WHAT YOU HAVE TO DO: According to the text about Spencer Gifts and the Henderson city code, on what street was The Love Store seeking to open when it was denied a business license in April?

SOURCE TEXT:
· · · · ·

Spencer Gifts positions itself on its website as a novelty business that is a “mall destination for entertainment, excitement and fun” and “offering unique product for the lifestyle of our core 18-24 year old guests, always inspired by humor and irreverence.”

Henderson city code states, in part, an “adult novelty business” has “a significant portion of its stock and trade those products known generally as … adult novelties and gifts, bedroom accessories, party favors, lotions, creams, body paint, condoms, and aromatic products which are characterized by an emphasis for use during sexual conduct or with specified anatomical areas.”

The code is meant “to protect the well-being of the youth of the community from objectionable operational characteristics of these adult uses by regulating and restricting their close proximity to established certain facilities such as, but not limited to, religious assemblies, parks, schools and residential areas.”

The Spencer’s location was investigated three years ago after a complaint of “racy material being displayed in their windows” was filed with the city, Cranor said. Henderson officials visited the store and expressed concern about the “amount of material available,” but received cooperation from the store.

“The material on display was removed and a subsequent follow-up visit to the store determined that they had also reduced the overall percentage of the provocative materials and no other action was taken,” Cranor said.

While Mahoney was unaware of an open license investigation, he said Henderson officials had visited the store while looking into the licensing of another retail business.

Las Vegas-based The Love Store was denied a business license in April to open a store on North Stephanie Street near Warm Springs Road. The business was deemed “sexually oriented” and not allowed at that location. The complex borders a residential neighborhood.

The Love Store attorney Clyde DeWitt said last week that Spencer’s could qualify as “sexually oriented” under the city’s vague definition of “significant portion” of inventory or sales being adult novelties.

Mahoney said the company responds immediately when there are public concerns about a store’s inventory. He added that a sexually oriented ordinance similar to Henderson’s is in nearly every jurisdiction the company operates its nearly 600 stores.

“We’ve never been deemed to be a sexually oriented business,” Mahoney said. “We do not carry significant amounts of merchandise of that nature that would trigger application of that ordinance.”

The company has stores at the Meadows Mall in Las Vegas and in Reno.

· · · · ·

SUPPLIED ENTRIES:
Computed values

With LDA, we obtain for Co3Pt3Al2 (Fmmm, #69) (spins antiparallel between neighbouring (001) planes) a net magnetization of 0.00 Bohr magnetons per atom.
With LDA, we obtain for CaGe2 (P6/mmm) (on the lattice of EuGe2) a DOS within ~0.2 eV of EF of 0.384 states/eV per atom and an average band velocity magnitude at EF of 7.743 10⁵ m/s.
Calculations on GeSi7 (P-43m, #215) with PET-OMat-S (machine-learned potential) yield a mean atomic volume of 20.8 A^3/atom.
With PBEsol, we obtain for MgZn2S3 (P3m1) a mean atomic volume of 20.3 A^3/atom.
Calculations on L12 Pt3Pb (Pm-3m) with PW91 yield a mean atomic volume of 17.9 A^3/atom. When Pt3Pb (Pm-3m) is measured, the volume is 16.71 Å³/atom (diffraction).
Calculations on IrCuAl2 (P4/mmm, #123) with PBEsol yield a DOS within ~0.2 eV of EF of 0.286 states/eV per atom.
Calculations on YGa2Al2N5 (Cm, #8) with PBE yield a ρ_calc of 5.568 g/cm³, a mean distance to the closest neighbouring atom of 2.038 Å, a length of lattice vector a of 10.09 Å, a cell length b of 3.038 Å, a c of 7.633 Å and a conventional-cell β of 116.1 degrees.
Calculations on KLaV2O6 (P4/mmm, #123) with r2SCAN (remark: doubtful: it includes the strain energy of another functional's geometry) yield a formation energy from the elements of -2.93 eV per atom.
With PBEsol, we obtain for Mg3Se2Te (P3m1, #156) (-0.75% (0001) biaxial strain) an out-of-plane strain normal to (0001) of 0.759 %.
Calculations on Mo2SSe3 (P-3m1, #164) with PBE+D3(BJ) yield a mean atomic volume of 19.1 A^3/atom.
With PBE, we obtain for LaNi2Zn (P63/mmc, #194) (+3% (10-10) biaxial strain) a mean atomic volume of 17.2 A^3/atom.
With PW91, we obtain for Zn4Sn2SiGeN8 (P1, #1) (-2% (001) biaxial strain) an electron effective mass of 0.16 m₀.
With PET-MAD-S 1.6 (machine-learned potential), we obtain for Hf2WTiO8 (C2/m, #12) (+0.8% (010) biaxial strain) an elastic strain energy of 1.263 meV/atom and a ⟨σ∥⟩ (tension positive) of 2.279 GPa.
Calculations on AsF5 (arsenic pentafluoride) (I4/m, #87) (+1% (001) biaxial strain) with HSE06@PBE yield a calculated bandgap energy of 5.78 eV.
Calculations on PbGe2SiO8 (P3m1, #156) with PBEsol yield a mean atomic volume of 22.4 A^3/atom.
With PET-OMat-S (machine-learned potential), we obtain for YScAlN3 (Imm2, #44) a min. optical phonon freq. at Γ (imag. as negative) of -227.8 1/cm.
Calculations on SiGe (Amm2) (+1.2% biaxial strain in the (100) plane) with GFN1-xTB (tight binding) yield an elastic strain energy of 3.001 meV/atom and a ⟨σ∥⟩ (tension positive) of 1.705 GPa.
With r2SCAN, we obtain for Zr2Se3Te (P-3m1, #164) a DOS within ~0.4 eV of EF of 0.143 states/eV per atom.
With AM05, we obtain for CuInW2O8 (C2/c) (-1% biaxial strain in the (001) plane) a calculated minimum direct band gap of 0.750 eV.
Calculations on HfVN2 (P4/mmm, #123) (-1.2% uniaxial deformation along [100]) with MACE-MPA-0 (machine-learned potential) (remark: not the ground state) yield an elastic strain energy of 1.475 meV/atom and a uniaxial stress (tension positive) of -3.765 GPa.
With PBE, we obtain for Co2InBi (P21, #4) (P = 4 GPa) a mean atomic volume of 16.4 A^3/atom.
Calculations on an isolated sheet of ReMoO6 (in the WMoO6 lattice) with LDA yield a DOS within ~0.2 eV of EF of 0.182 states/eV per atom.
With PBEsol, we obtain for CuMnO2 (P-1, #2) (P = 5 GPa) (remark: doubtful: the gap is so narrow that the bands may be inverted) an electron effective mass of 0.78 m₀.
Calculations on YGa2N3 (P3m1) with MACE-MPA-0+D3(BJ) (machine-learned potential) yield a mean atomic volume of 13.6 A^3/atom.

· · · · ·

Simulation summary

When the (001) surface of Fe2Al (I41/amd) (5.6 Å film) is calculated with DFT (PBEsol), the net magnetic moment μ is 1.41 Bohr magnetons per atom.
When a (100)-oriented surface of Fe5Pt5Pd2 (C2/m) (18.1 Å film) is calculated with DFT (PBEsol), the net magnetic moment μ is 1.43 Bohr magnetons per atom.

· · · · ·

ANSWER BOX: North Stephanie Street, near Warm Springs Road.